**What the exercise asks:** Scan the data. Collect each line that contains the word "Experimentally".

**The records:**
⟨

PBE+U predicts that Sr3FeVO7 in I4mm has a volume per atom of 13.2 A^3/atom.
PBEsol gives AlCl2 in Pnna a volume per atom of 27.8 A^3/atom.
GFN1-xTB (tight binding) predicts that Ti4CN3 in No. 47 (under biaxial strain of +1.5% in the (001) plane) has a volume per atom of 9.5 A^3/atom.
PBEsol gives ScInN2 in No. 166 (under biaxial strain of -0.8% in the (0001) plane) a volume per atom of 11.7 A^3/atom.
MACE-MPA-0 (machine-learned potential) predicts that Pb5C3Ge2 in P3m1 (at 1.5 GPa) has a volume per atom of 22.8 A^3/atom.
LDA gives PbHgSTe in No. 160 a volume per atom of 32.6 A^3/atom.
optB88-vdW gives WS3 in No. 113 a volume per atom of 31.2 A^3/atom.
SCAN predicts that Zr2CS MAX phase in No. 194 (at 2.5 GPa) has a volume per atom of 15.2 A^3/atom. As measured, Zr2CS (P63/mmc) at ambient pressure has a volume of 15.12 Å³/atom (diffraction).
bond-order (force field) predicts that Cd5SeTe4 in No. 160 (under biaxial strain of -2.4% in the (0001) plane) has a volume per atom of 31.7 A^3/atom.
PBEsol gives Sn3Pb3P8 in No. 174 (at 1 GPa) a volume per atom of 21.1 A^3/atom.
PBE predicts that PbSnSbBi in No. 160 (at 1.5 GPa) has a volume per atom of 31.4 A^3/atom.
r2SCAN+D3(BJ) predicts that WReSe2Te2 in No. 187 has a volume per atom of 22.5 A^3/atom.
LDA gives TiMn2 in P63/mmc a volume per atom of 11.9 A^3/atom. Experimentally, it has a volume of 13.38 Å³/atom (diffraction).
PBE gives WRuO4 in No. 65 (under biaxial strain of -1% in the (010) plane) a volume per atom of 10.9 A^3/atom.
PET-OMat-S (machine-learned potential) gives Ru2Rh in No. 63 a volume per atom of 13.8 A^3/atom.
PBEsol gives rocksalt AgCl a volume per atom of 20.2 A^3/atom. Experimentally, AgCl (Fm-3m) has a volume of 21.33 Å³/atom (diffraction).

crystal  system  method  remark  Born effective charge Z* of Al (average) [e]  Born effective charge Z* of Hf (average) [e]  Born effective charge Z* of O (average) [e]
P42/nmc Al:HfO2 (6.25% Al on the cation sublattice, 1.56% compensating V_O on the O sublattice, dopants filling adjacent (010) cation planes in sequence, indexed in the polar-phase cell)  Hf30Al2O63 cell at its equilibrium lattice parameters  r2SCAN+rVV10  the cell is held, and may deform if free  3.03  5.20  -2.57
DFT results

* MnCl2·H2O [Pnma]: r²SCAN+rVV10 (remark: the magnetic order is undecided) maximum local magnetic moment 4.13 Bohr magnetons, spontaneous magnetization 0.00 T, energy gain of the FM state over the most stable alternative spin configuration -1 meV per magnetic atom
* UOs2 [P63/mmc]: r²SCAN volume per atom 17.7 Å3/atom [measured: UOs2 (Fd-3m): volume = 17.68 Å³/atom (diffraction)]
* monoclinic KMnO₂ [C2/m]: GGA-PBEsol maximum local magnetic moment 3.01 Bohr magnetons, spontaneous magnetization 0.00 T, energy gain of the FM state over the most stable alternative spin configuration -120 meV per magnetic atom
* orthorhombic MnF₄ [Cmce]: r²SCAN+rVV10 volume per atom 11.1 Å3/atom
* trigonal MnPdCl₆ [P-31c]: r²SCAN+U+rVV10 enthalpy of formation -0.95 eV/atom
* trigonal BaMg₂Br₆ [P-31m]: r²SCAN ε∞ (r2SCAN) 3.09
* HoVRu4Ge2 [I41/amd], no spin: GGA-PBE volume per atom 14.9 Å3/atom
* TlPbCr3Se6 [C2]: r²SCAN fit to orders, mean field mean-field Curie temperature from energy mapping 299 K
* trigonal BaCoIO₆ [P-31c]: r²SCAN+U ρ 5.39 g/cm^3, energy above the lowest-energy combination of other phases -56 meV atom⁻¹
* orthorhombic Pb₂InO₃Br [P222₁]: r²SCAN+rVV10 calculated direct gap Eg^dir 2.11 eV
* orthorhombic K₂NiO₂ [Immm]: HSE calculated band-gap energy 3.82 eV
* CuScTeSe3 [P21]: the learned potential PET-MAD, at its own relaxed structure and not DFT's MLIP-relaxed volume 23.70 Å3/atom, MLIP formation energy of the MLIP-relaxed structure -0.704 eV/atom, energy above hull (E_hull) from relaxation with only a machine learning interatomic potential 189 meV atom⁻¹
* LiMn3CrO8 [R3m], transition: Curie: r²SCAN magnetic disordering energy -1 meV per spin, proportion of spin magnitude preserved under magnetic disorder 98 %, pressure difference Δp (magnetically disordered minus ordered) -0.7 GPa
* tetragonal Na₄Au₂O [I4/mmm]: r²SCAN net spin moment 0.00 Bohr magnetons per atom
* cubic K₂CuCrF₆ [Fm-3m]: r²SCAN+U net spin moment 0.00 Bohr magnetons per atom
* orthorhombic Pd₃Pb₂Te [Cmcm]: r²SCAN volume per atom 21.9 Å3/atom
* rhombohedral KFeF₄ [R-3m]: r²SCAN net spin moment 0.28 Bohr magnetons per atom
* trigonal CrAsTe₃ [P3m1]: r²SCAN+rVV10 ρ 6.27 g/cm^3, energy above the lowest-energy combination of other phases 23 meV atom⁻¹, energy of cohesion 3.07 eV/atom
* monoclinic AgCoF₈ [C2/m]: r²SCAN+U calculated band-gap energy 0.14 eV
* monoclinic ThNi₂B₂ [C2/c], nonmagnetic calculation: r²SCAN volume per atom 12.8 Å3/atom
* rhombohedral NaLuO₂ [R-3m]: r²SCAN ρ 7.28 g/cm^3, energy above the lowest-energy combination of other phases -141 meV atom⁻¹, energy of cohesion 5.81 eV/atom
* cubic Ca₃GdSb₃ [P2₁3]: r²SCAN volume per atom 30.0 Å3/atom
* EuB4O7 [C2]: r²SCAN volume per atom 8.5 Å3/atom [measured: EuB4O7 (Pmn21): volume = 8.41 Å³/atom (diffraction)]
* K2MgSi2O6 [I-42m]: r²SCAN volume per atom 14.5 Å3/atom
* monoclinic In₂Te₃ [Cc]: HSE calculated direct gap Eg^dir 1.21 eV [measured: In2Te3 (F-43m): smallest direct gap = 1.14 eV (298 K)]
* pyrite-type PtO₂, element: O: r²SCAN Vzz(O) -21.37 10²¹ V/m², asymmetry parameter of the electric field gradient at the oxygen site 0.00, oxygen-17 nuclear quadrupole coupling constant (NQCC) 13.23 MHz, highest ¹⁷O NQR frequency 3.97 MHz
* hexagonal Be₅BCN₃ [P-6m2]: HSE volume per atom 6.8 Å3/atom
* rhombohedral Zn₂AlCr₃O₈ [R-3m]: r²SCAN ρ 5.21 g/cm^3, energy above the lowest-energy combination of other phases 2 meV atom⁻¹, energy of cohesion 5.27 eV/atom
* monoclinic AcCoO₃ [C2/c]: r²SCAN+U volume per atom 12.0 Å3/atom
* triclinic FeB₂O₄ [P-1], element: Fe: r²SCAN+U+V (U and V by linear response) highest r2SCAN+U+V on-site magnetic moment 3.52 Bohr magnetons
* monoclinic Li₄Mn₄NiAs₄ [Cm]: r²SCAN calculated direct gap Eg^dir 0.20 eV
* orthorhombic Dy₂WOsB₄ [Pmn2₁]: GGA-PBE ρ 12.03 g/cm^3, energy above the lowest-energy combination of other phases 44 meV atom⁻¹, total DOS at the Fermi energy 0.20 per eV per atom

According to r²SCAN+rVV10, U2Tc in Cmmm has a theoretical band gap of 0.00 eV.
According to HSE06, TeSeO4 in Ima2 has a theoretical band gap of 4.19 eV.
At the HSE06 level, PbSb2O6-type calcium metaantimonate in P3̄1m, trigonal shows a theoretical band gap of 4.88 eV. In experiments on it, the band gap is 3.6 eV (layered structure).
At the r2SCAN level, ThCu₂ in P6/mmm, hexagonal shows a theoretical band gap of 0.00 eV.
According to r²SCAN+D4, AlHS in Pnnm, orthorhombic has a theoretical band gap of 3.86 eV.
According to r2SCAN, PbTa₃S₆ in P6₃/mcm, hexagonal has a theoretical band gap of 0.00 eV. As measured, it has a band gap of 0 eV (a metal, no gap).
According to GW (G0W0@r²SCAN), ZrSn₂O₆ in P3̄1m, trigonal (start: r²SCAN) has a theoretical band gap of 5.51 eV.
According to r2SCAN, KNi4Sb2 in R-3m has a theoretical band gap of 0.00 eV.
At the r²SCAN+rVV10 level, Ca₃ZnO in Imma, orthorhombic shows a theoretical band gap of 0.00 eV.
According to r²SCAN+rVV10, LiBaYTe₃ in Cmcm, orthorhombic has a theoretical band gap of 1.23 eV.
At the HSE06 level, MgCdTe₂ in R3m, rhombohedral shows a theoretical band gap of 2.15 eV.
At the HSE06 level, CdInSbTe in Pmn2₁, orthorhombic shows a theoretical band gap of 0.78 eV.
At the HSE06 level, MgHg₄Te₅ in P3m1, trigonal shows a theoretical band gap of 0.29 eV.
At the HSE06 level, pyrochlore samarium dititanate (remark: 4f levels left out) shows a theoretical band gap of 4.51 eV. Experimentally, Sm2Ti2O7 (Fd-3m) has an optical gap of 3.8 eV (pyrochlore, powder, 298 K, direct, UV-visible absorption Tauc plot).
According to r2SCAN, Y2MgRh2 in P4/mbm has a theoretical band gap of 0.00 eV.
According to r²SCANh, Ga₁₆Al₁₆As₃₁P in Fmm2, orthorhombic has a theoretical band gap of 1.98 eV.
At the HSE06 level, SrVTeO₆ in P3̄1c, trigonal shows a theoretical band gap of 3.05 eV.
According to HSE06, Ag₂BiGa₂Al₇S₁₆ in C2, monoclinic has a theoretical band gap of 1.91 eV.
At the HSE06 level, NaTl₃S₂ in Pmc2₁, orthorhombic shows a theoretical band gap of 1.06 eV.
According to HSE06, Bi₂Mg₄O₉ in P3̄c1, trigonal has a theoretical band gap of 2.84 eV.
At the HSE06+D3 level, SrCuScTe₃ in Cmcm, orthorhombic shows a theoretical band gap of 0.76 eV.
At the r2SCAN level, CuBeGaTe₃ in Cm, monoclinic shows a theoretical band gap of 0.62 eV.
According to HSE06, YF3 in P-3c1 has a theoretical band gap of 10.02 eV.
According to GW (G0W0@r²SCAN), GeSiO4 in P3121 (start: r²SCAN) has a theoretical band gap of 8.21 eV.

{"formula": "Mn2Ga2Se5", "sg": "P-3m1, trigonal", "xc": "rVV10", "remark": "not the ground state; without LO-TO splitting", "top zone-centre optical mode [1/cm]": 257}
{"formula": "B2 TiRu", "sg": "Pm-3m", "case": "+1.5% uniaxial strain along [111]", "xc": "LDA", "average volume per atom [Å³/atom]": 14, "experiment": "unstrained TiRu (Pm-3m): volume 14.42 Å³/atom (diffraction)"}
{"formula": "A15 V3Ni", "case": "in the unit cell of V3Ir", "xc": "r²SCAN", "density of electronic states g(E) within roughly 0.2 eV on either side of the Fermi level [states/eV per atom]": 1.450}
{"formula": "Cu8SnGe", "sg": "P422, tetragonal", "case": "uniaxial strain ε = +1% along [110]", "xc": "r²SCAN", "computed band gap [eV]": 0.0}
{"formula": "ZrSn2S6", "sg": "R-3, rhombohedral", "xc": "LDA", "remark": "doubtful: it includes the strain energy of another functional's geometry", "E_f [eV per atom]": -0.9}
{"formula": "NbW3Se7Te", "sg": "P3m1, trigonal", "case": "uniaxial strain ε = +3% along [1-100]", "xc": "r2SCAN+D3(BJ)", "unit-cell edge length a [angstrom]": 3.424, "c lattice constant [angstrom]": 26.29, "theoretical density [g/cc]": 8.412, "mean distance to the closest neighbouring atom [angstrom]": 2.561, "minimum distance from Nb to its nearest neighbors [angstrom]": 2.554, "largest Nb–ligand distance in the first coordination shell [angstrom]": 2.784}
{"formula": "Al2SnS", "sg": "I-42d, tetragonal", "xc": "HSE", "E_f [eV per atom]": -0.3}
{"formula": "FrKNaBi", "sg": "P-3m1, trigonal", "xc": "r²SCAN", "E_f [eV per atom]": -0.5}
{"formula": "TaMoRuNi5", "sg": "Pmm2, orthorhombic", "xc": "SevenNet-0 (machine-learned potential)", "E_f [eV per atom]": -0.2}
{"formula": "CsNpCuS3", "sg": "Cmcm, orthorhombic", "xc": "LDA", "density of electronic states g(E) within roughly 0.4 eV on either side of the Fermi level [states/eV per atom]": 1.058, "spin polarization ratio near the Fermi energy [%]": 99.94, "largest atomic spin magnetic moment [μB]": 2.850}
{"formula": "Co4Ga3Al", "sg": "R-3m, rhombohedral", "case": "external pressure of 3 GPa", "xc": "r²SCAN", "density of electronic states g(E) within roughly 0.2 eV on either side of the Fermi level [states/eV per atom]": 0.554}
{"formula": "CoMn2NbO6", "sg": "P1, triclinic", "xc": "r²SCAN", "average volume per atom [Å³/atom]": 11}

⟩

**Answer box:**
LDA gives TiMn2 in P63/mmc a volume per atom of 11.9 A^3/atom. Experimentally, it has a volume of 13.38 Å³/atom (diffraction).
PBEsol gives rocksalt AgCl a volume per atom of 20.2 A^3/atom. Experimentally, AgCl (Fm-3m) has a volume of 21.33 Å³/atom (diffraction).
At the HSE06 level, pyrochlore samarium dititanate (remark: 4f levels left out) shows a theoretical band gap of 4.51 eV. Experimentally, Sm2Ti2O7 (Fd-3m) has an optical gap of 3.8 eV (pyrochlore, powder, 298 K, direct, UV-visible absorption Tauc plot).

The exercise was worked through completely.